In a 2019 interview with The Daily Beast, Justin Trudeau’s mother, Margaret, said her marriage to Pierre Trudeau broke down while he was in office because he worked 14 hours a day.

“We had one hour together every day,” she said. “I was alone all the time. As first lady I was mostly either pregnant or nursing. My life was not as anyone imagined it was. We weren’t in the same place.”

Mr. de Blasio said, “I can look back now and say, ‘Here were these inflection points where we should have been saying something to each other.’”

“And I think one of the things I should have said more is: ‘Are you happy? What will make you happy? What’s missing in your life?’”

As notions of family structures expand, and if political leaders’ lives reflect our own, does that endear or alienate them from a population? Ms. Gottlieb suggested that political separations reinforce the idea that money or privilege can’t buy happiness, much like the way people see separations of celebrities or royalty.

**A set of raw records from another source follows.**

Simulation summary

BaRhB(101) surface (P4/nmm), film 10.8 angstroms in thickness by PET-OMat-S (machine-learned potential) → surface energy γ 0.66 J/m2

- InGaP2 in P-4m2, Si-for-Ga substitution (site 3 of 3), 1 in 8: MACE-MPA-0 (machine-learned potential) substitutional energy 0.95 eV
- SrCa3Zn2 in P4mm, Cu-for-Zn substitution (next to 4 Ca and 4 Sr), 1 in 8: r²SCAN+D3(BJ)-ATM+SOC substitutional energy 0.59 eV
- Mg2NiBr6 in C2/m, Cl substituting for Br (next to 2 Mg and 1 Ni), 1 in 18: DFT (LDA) (remark: doubtful: it includes the strain energy of another functional's geometry) substitutional energy -0.28 eV
- ScIn2AlN4 in P2/m, C substituting for N (next to 2 Al, 3 In and 1 Sc), 1 in 16: DFT-PBEsol substitutional energy 3.36 eV
- Sb4Te3 in R-3m, P-for-Te substitution (3-fold site), 1 in 12: r²SCAN+D3(BJ) substitutional energy 0.54 eV
- Ti4CuAl5 in P3m1, Zn-for-Al substitution (site 4 of 5), 1 in 20: DFT-r2SCAN substitutional energy 0.49 eV
- fluorite-type PtAl2 in Fm-3m, Zn-for-Pt substitution, 1 in 8: DFT-PBEsol substitutional energy 2.43 eV
- C15 TiCo2, Na-for-Ti substitution, 1 in 8: BEEF-vdW substitutional energy 2.80 eV
- Hf2TlC in P63/mmc, B substituting for C, 1 in 8: mBEEF (remark: doubtful: it includes the strain energy of another functional's geometry) substitutional energy 1.11 eV
- Sc3SiC in Pm-3m, Al-for-Si substitution, 1 in 7: DFT-HSE06 substitutional energy 0.11 eV
- GaAl3B2P6 in C2, C substituting for P (next to 2 Al and 2 B), 1 in 18: DFT (LDA) (remark: doubtful: it includes the strain energy of another functional's geometry) substitutional energy 2.40 eV
- AlB2N3 in Pm, Sb-for-N substitution (site 4 of 6), 1 in 36: rev-vdW-DF2 (remark: doubtful: it includes the strain energy of another functional's geometry) substitutional energy 9.89 eV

PET-MAD-S 1.6 (machine-learned potential) gives ordered Sc0.5In0.5N (R-3m) (+3.6% shear strain between [0001] and [1-100]) a ΔE vs. the undeformed cell of 4.316 meV atom⁻¹ and a shearing stress (τ) of 3.247 GPa.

{"formula": "underdense amorphous InGaZnO4 of density 5.24 g/cm³", "case": "Zn atom (bonded to 4 O; 2.98 Å from the defect) at interstitial H (charge -1; as a hydroxyl; nearest metals Ga at 2.6 Å, In at 2.7 Å, In at 2.7 Å, In at 2.9 Å and Zn at 3.0 Å)", "xc": "r2SCAN", "remark": "such values missed their lab check; a learned potential made the glass; metals trap two of the electrons, and in HSE06 such forms are almost never as stable as charge +1; includes a lasting rearrangement of the glass", "C_Q (e²qQ/h) of ⁶⁷Zn [MHz]": -28.5, "asymmetry parameter η of the electric field gradient tensor": 0.79}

Computed values

* Zr₃Ag₃Hg₂ (Pmm2), at 4 GPa: PBEsol lattice constant a 4.910 Å, cell parameter along the b axis 5.819 Å, c lattice constant 5.262 Å, crystallographic density Dx 11.03 g/cm^3, avg. NN distance rNN 2.879 Å, shortest Ag nearest-neighbour distance 2.828 Å
* Sr₂ZrPbO₆ (P4/mmm): PBEsol wavenumber of the lowest-lying optical phonon at the Brillouin zone centre (negative if imaginary) -87.69 cm⁻¹
* B2 MgLa (Pm-3m), -3% biaxial strain in the (001) plane, other dimensions held: PBE avg. NN distance rNN 3.362 Å, shortest Mg nearest-neighbour distance 3.362 Å, maximum distance from Mg to its first-shell neighbors 3.362 Å
* Rb2SnF6 (P-3m1): CHGNet 0.3.0 (machine-learned potential) compression modulus 19 GPa
* AgPt (P3m1): PBEsol volume per atom 16 Å3/atom
* Ba₂ZrHfO₆ (P4/mmm): LAK (remark: doubtful) directionally averaged hole effective mass (harmonic mean) 1.221 m₀
* CdZn₂Al₂O₆ (R3m): SevenNet-0 (machine-learned potential) single-crystal elastic constant C44 35.43 GPa
* FeBN₂ (P6̄m2): WC (remark: doubtful: it includes the strain energy of another functional's geometry) heat of formation 0.0 eV/atom
* ordered Ge₀.₂₅Si₀.₇₅O₂ (Pmmm), biaxial ε∥ = +2.4%, (001) plane: PBEsol maximum distance from O to its first-shell neighbors 1.896 Å, out-of-plane strain normal to (001) -0.670 %
* Nb₆AlSb (Pm3̄), +1.5% uniaxial strain parallel to [111]: LDA+SOC electronic density of states near the Fermi level (within about 0.2 eV) 1.357 states/eV per atom
* In₂Ga₂PAs₃ (Pm): GW (G₀W₀@PBE) computed bandgap energy 0.8 eV
* NaCrO2 (R-3m): PBE (remark: doubtful) electronic density of states near the Fermi level (within about 0.2 eV) 0.131 states/eV per atom, spin polarization near the Fermi level 72.74 %
* ZrTiNbN3 (Imm2), +0.8% biaxial strain in the (001) plane: r²SCAN electronic density of states near the Fermi level (within about 0.2 eV) 0.397 states/eV per atom
* GaAlO₃ (R3̄), biaxially strained by +1.6% in the (0001) plane, cell otherwise fixed: PBE E_strain 7.948 meV atom⁻¹, direction-averaged in-plane stress σip (positive for tension) 8.200 GPa
* NaLiS2 (P3m1): PBE+D3(BJ)-ATM heat of formation -1.0 eV/atom
* Si2GeSn (P3m1): PBE (remark: without LO-TO splitting) highest phonon wavenumber at q = 0 (without LO–TO splitting) 434 cm⁻¹
* SnO (Cmc2₁), at 6 GPa: LDA (remark: doubtful) volume per atom 15 Å3/atom [lab value: SnO (Cmc21) at ambient pressure: volume = 19.88 Å³/atom (diffraction)]
* Bi3SbSe6, sheet: PBE+D3(BJ) (remark: doubtful) VBM depth below vacuum 5.8 eV
* VRu₂IrO₈ (Imm2), at 10 GPa: MACE-MPA-0 (machine-learned potential) volume per atom 10 Å3/atom
* CaF2-type NiSi₂: r²SCAN electronic density of states near the Fermi level (within about 0.2 eV) 0.271 states/eV per atom, average electron speed at the Fermi level 6.751 10⁵ m/s
* NaBiSn₂O₆ (P4mm): r²SCAN volume per atom 13 Å3/atom
* LaYCF (R3m): PBEsol volume per atom 17 Å3/atom
* ordered In₀.₅Al₀.₅P (P4̄m2), -2% uniaxial strain parallel to [001]: PBE directionally averaged hole effective mass (harmonic mean) 0.248 m₀, E_strain 1.958 meV atom⁻¹, axial stress under uniaxial loading (tensile positive) -1.288 GPa
* Li₂HCl (R3̄m): r²SCAN computed bandgap energy 4.7 eV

First-principles data

- LiMg4InSi (P4/mmm, no. 123), (112)-oriented surface: r2SCAN E_vac − E_F 3.86 eV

Within vdW-DF3-opt2, Hg3SeTe2 (space group Pmm2) (remark: doubtful: it includes the strain energy of another functional's geometry) is found to have a formation energy of -0.08 eV/atom.
Within PBEsol+U+D4, hexagonal BaCaOS (space group P6$_3$mc) is found to have a mean electron effective mass of 0.36 m_e.
MgY3N (space group Pm-3m) (-3% biaxial strain in the (001) plane) was studied in LDA (VWN) (remark: doubtful: the average over energy may be far from the value at the Fermi level itself, and can even change the other way), where its density of states within about 0.2 eV of the Fermi level equals 1.034 states/eV per atom.
tetragonal Mg$_2$Sc$_2$Au$_2$AgZn (space group P$\bar{4}$m2) was studied in hybrid DFT (HSE06), where its density of states within about 0.2 eV of the Fermi level equals 0.462 states/eV per atom.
Simulation summary

Crystal	Space group	System	Theory	Remark	Formation energy [eV per atom]
intermetallic KYCu10	P6/mmm	-	WC	doubtful: it includes the strain energy of another functional's geometry	0.03
ordered Ta0.5Nb0.5C	C2/m	C2/m order	GGA-PBE	-	-0.65
indium gallium phosphide (InGa5P6)	R3	-	PBEsol+D3	doubtful: it includes the strain energy of another functional's geometry	-0.35
strontium ruthenium tin oxide (Sr2RuSnO6)	P4/mmm	-	GGA-PBE	-	-1.95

“Sometimes people might feel empathy for a couple, but what I see most is a feeling of relief for themselves,” she said.

“They think: Wow, even world leaders who have everything — power, money, fame, mansions paid for by our taxes — struggle with parenting, arguing, sex lives, disconnection and personality differences just like many ‘regular’ people do.”

Dr. Guralnik said that while people are more realistic about what they expect from modern marriage, a breakdown in expectations for public figures in their personal lives chimed, amid culture wars and a climate crisis, with a wider sense of being let down by those in power.

“The fact that leaders separate or divorce doesn’t create shock waves as it once did because idealization around them has shattered,” she said. “From the couch I hear so much about a loss of faith and even deep despair in modern governance and leadership. A marriage split leaves people resigned to thinking: There’s just another human being that can’t help us.”